Four big US utilities have each reported in recent days substantial carbon dioxide emission reductions over the past few years due principally to an increase in the use of natural gas, renewable generation and to the sale or closure of coal-fired assets.
The four utilities — Duke Energy, Southern Company, American Electric Power and Xcel Energy — have reported CO2 reductions of between 28% and 37% over an 11-year period starting in 2005. Each of the four have made changes to their generating portfolios to take advantage of lower-price renewables that attract federal and state-level subsidies but which also, the utilities say, increasingly appeal to their customers.
On June 1, President Donald Trump announced he was pulling the country out of the non-binding Paris climate agreement. As one of the utilities noted, however, their CO2 emissions decline was accomplished outside of any federally mandated program and prior to the official launch of the Paris agreement in November 2016.
The utilities’ reports of reduced CO2 emissions are not new, though the accumulated size of the reductions, have become more pronounced in the past two years as coal-fired assets have, in some cases, been retired or sold and investments in natural gas-fired, wind and solar generation have increased.
It should be noted that in the earlier years, some of the US utilities had to be pressured to back away from coal, which they had relied upon for decades.
Nonetheless, the amounts of the reductions for the four utilities strongly suggest that the US power sector would easily meet the accord’s non-binding target of reducing CO2 emissions by between 26% and 28% below 2005 levels by the year 2025.
According to data from the Trump administration’s own Department of Energy and the Energy Information Administration, CO2 emissions from the US electricity sector have been falling steadily until they reached in 2016 a level almost 25% below levels emitted in 2005.
Emissions of CO2 from the power sector’s coal-fired generation has come down 37.5% since 2005.
Duke has been ‘modernizing’North Carolina-based Duke Energy says it has been “modernizing and diversifying” its portfolio for the past decade, which means it has been retiring older coal plants, building new natural gas-fired facilities and building up a renewables portfolio that total includes 2,300 MW of wind and 600 MW of solar. Its large wind portfolio is a beneficiary of the federal government’s production tax credit program created by the US Congress.
In 2016, the company said recently, its CO2 emissions were 29% below its 2005 level.
The company says it has invested $4 billion in renewables since 2007 and intends to invest $11 billion more.
Xcel reduces emissions by 30%On May 30, Minneapolis-based Xcel Energy released a statement saying that it has had a 30% reduction in its carbon emissions between 2005 and 2016. Xcel now anticipates it will achieve at least a 45% reduction by 2021.
The company said it is getting its reductions by adding “significant amounts of low-cost wind and solar energy,” by encouraging energy efficiency and retiring aging coal units and repowering some facilities with natural gas.
The firm has reported to the Climate Registry that its generating portfolio emitted approximately 53 million metric tons of CO2 in 2016, down from 56.6 million tons in 2015.

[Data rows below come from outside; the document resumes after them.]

{"formula": "49.4HfO₂–35.6ZrO₂–14.9Al₂O₃ glass (mol%)", "xc": "ML-r2SCAN+rVV10", "remark": "a learned potential made the glass", "tensile modulus [GPa]": 147}
{"formula": "amorphous Hf67Ti20W13 oxide", "xc": "ML-r2SCAN+rVV10", "remark": "a learned potential made the glass", "tensile modulus [GPa]": 120}
{"formula": "71MgO–29B₂O₃ glass (mol%)", "xc": "ML-r2SCAN+rVV10", "remark": "a learned potential made the glass", "tensile modulus [GPa]": 93}
{"formula": "B₀.₈₃Al₀.₁₄Hf₀.₀₃O₁.₁₄N₀.₂₅ glass", "xc": "ML-r2SCAN+rVV10", "remark": "a learned potential made the glass", "tensile modulus [GPa]": 59}
{"formula": "amorphous Te97Si3 oxynitride with 73% N", "xc": "ML-r2SCAN+rVV10", "remark": "a learned potential made the glass", "tensile modulus [GPa]": 38}
{"formula": "amorphous Al43Si24Mo17B16 oxynitride with 10% N", "xc": "ML-r2SCAN+rVV10", "remark": "a learned potential made the glass", "tensile modulus [GPa]": 95}
{"formula": "Zr₅₄B₃₁P₁₅ glass", "xc": "ML-r2SCAN meta-GGA", "remark": "a learned potential made the glass; the modulus is about 15% above a fully relaxed glass's", "tensile modulus [GPa]": 151}
{"formula": "76.1HfO₂–8.7Al₂O₃–15.2SiO₂ glass (mol%)", "xc": "ML-r2SCAN+rVV10", "remark": "a learned potential made the glass", "tensile modulus [GPa]": 138}
{"formula": "55.5HfO₂–15.6Al₂O₃–28.9SiO₂ glass (mol%)", "xc": "ML-r2SCAN+rVV10", "remark": "a learned potential made the glass", "tensile modulus [GPa]": 123}
{"formula": "50HfO₂–32.6SrO–8.7La₂O₃–8.7SiO₂ glass (mol%)", "xc": "ML-r2SCAN+rVV10", "remark": "a learned potential made the glass", "tensile modulus [GPa]": 89}
{"formula": "glassy Zr₆₁Ta₃₁Si₈", "xc": "ML-r2SCAN meta-GGA", "remark": "a learned potential made the glass; the modulus is about 15% above a fully relaxed glass's", "tensile modulus [GPa]": 90}
{"formula": "amorphous Si76Ni14Y5B5 oxide", "xc": "ML-r2SCAN+rVV10", "remark": "a learned potential made the glass", "tensile modulus [GPa]": 64}
{"formula": "26.6Ga₂O₃–49.4SnO₂–24.1ZnO glass (mol%)", "xc": "ML-r2SCAN+rVV10", "remark": "a learned potential made the glass", "tensile modulus [GPa]": 122}
{"formula": "Ag₈Ga₃Te₈₉ glass", "xc": "ML-r2SCAN+rVV10", "remark": "a learned potential made the glass", "tensile modulus [GPa]": 23}
{"formula": "83HfO₂–9.9Nb₂O₅–7Al₂O₃ glass (mol%)", "xc": "ML-r2SCAN+rVV10", "remark": "a learned potential made the glass", "tensile modulus [GPa]": 139}
{"formula": "Sr₄₅Se₂₈S₂₇ glass", "xc": "ML-r2SCAN+rVV10", "remark": "a learned potential made the glass", "tensile modulus [GPa]": 40}
{"formula": "As₁₈Se₆₅S₁₇ glass", "xc": "ML-r2SCAN+rVV10", "remark": "a learned potential made the glass", "tensile modulus [GPa]": 12}
{"formula": "amorphous Fe54Si26Sr20 oxide", "xc": "ML-r2SCAN+rVV10", "remark": "a learned potential made the glass", "tensile modulus [GPa]": 71}
{"formula": "53.7B₂O₃–34.7WO₃–11.6Ga₂O₃ glass (mol%)", "xc": "ML-r2SCAN+rVV10", "remark": "a learned potential made the glass", "tensile modulus [GPa]": 35}
{"formula": "amorphous Hf85S15 oxide", "xc": "ML-r2SCAN+rVV10", "remark": "a learned potential made the glass", "tensile modulus [GPa]": 127}
{"formula": "amorphous Ba64Y36 oxide", "xc": "ML-r2SCAN+rVV10", "remark": "a learned potential made the glass", "tensile modulus [GPa]": 50}
{"formula": "As₇₇H₂₃ glass (2.788 g/cm3)", "xc": "ML-r2SCAN+rVV10", "remark": "a learned potential made the glass", "tensile modulus [GPa]": 91}
{"formula": "Ta₀.₇₃Ba₀.₂₇O₁.₀₄₇N₀.₆₉₈ glass", "xc": "ML-r2SCAN+rVV10", "remark": "a learned potential made the glass", "tensile modulus [GPa]": 86}
{"formula": "40.8Ta₂O₅–39.4SiO₂–19.7TiO₂ glass (mol%)", "xc": "ML-r2SCAN+rVV10", "remark": "a learned potential made the glass", "tensile modulus [GPa]": 83}
{"formula": "65HfO₂–25La₂O₃–10MgO glass (mol%)", "xc": "ML-r2SCAN+rVV10", "remark": "a learned potential made the glass", "tensile modulus [GPa]": 110}
{"formula": "As₅Ge₆Se₈₉ glass", "xc": "ML-r2SCAN+rVV10", "remark": "a learned potential made the glass", "tensile modulus [GPa]": 12}
{"formula": "P₁₁Se₇₂Te₁₇ glass", "xc": "ML-r2SCAN+rVV10", "remark": "a learned potential made the glass", "tensile modulus [GPa]": 14}
{"formula": "Ge₃₂Si₂₁Se₃₅S₁₂ glass", "xc": "ML-r2SCAN+rVV10", "remark": "a learned potential made the glass", "tensile modulus [GPa]": 32}
{"formula": "In₅₁Al₁₈Se₃₁ glass", "xc": "ML-r2SCAN+rVV10", "remark": "a learned potential made the glass", "tensile modulus [GPa]": 43}
{"formula": "TiO₁.₆₆N₀.₂₂₆ glass", "xc": "ML-r2SCAN+rVV10", "remark": "a learned potential made the glass", "tensile modulus [GPa]": 139}
{"formula": "amorphous Mo54B33Ta13", "xc": "ML-r2SCAN meta-GGA", "remark": "a learned potential made the glass; the modulus is about 15% above a fully relaxed glass's", "tensile modulus [GPa]": 247}
{"formula": "amorphous C42H52B6 at 2.076 g/cm³", "xc": "ML-r2SCAN+rVV10", "remark": "a learned potential made the glass", "tensile modulus [GPa]": 203}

In late April, Xcel announced that it will build 9 new wind farms with combined capacity of 2,750 MW. The company has said it expects each of those facilities to be qualified to receive 100% of the value of the PTC when they are placed into service.
Southern Company reduces CO2 by 28%Atlanta-based Southern Company said its 2016 annual CO2 emissions were down to a level 28% below its 2005 level. The company, which is also building two new nuclear reactors and an IGCC unit that is designed to capture CO2, has seen the share of its coal-fired generation fall from 71% in 2005 to 31% last year.
Its total CO2 emissions are now below the 100 mt level, and, it notes, this has been done outside of any federally mandated program.
AEP says 2016 was 37% below 2005 levelAEP, based in Columbus, Ohio, said in its 2017 corporate accountability report that its CO2 emissions in 2016 totaled 93 million mt, down from 146 million mt in 2005. It said the decline was largely due to coal unit retirements, low natural gas prices, increased use of renewables and slowing load growth.
The company has said it expects CO2 emissions to fall to 74 million mt in 2017 due to the sale of generation assets.
AEP has said that that with the extension of federal production and investment tax credits for wind and solar, and continued price declines for renewable technologies, “it makes more economic sense for our customers and lowers our carbon profile to include these resources.”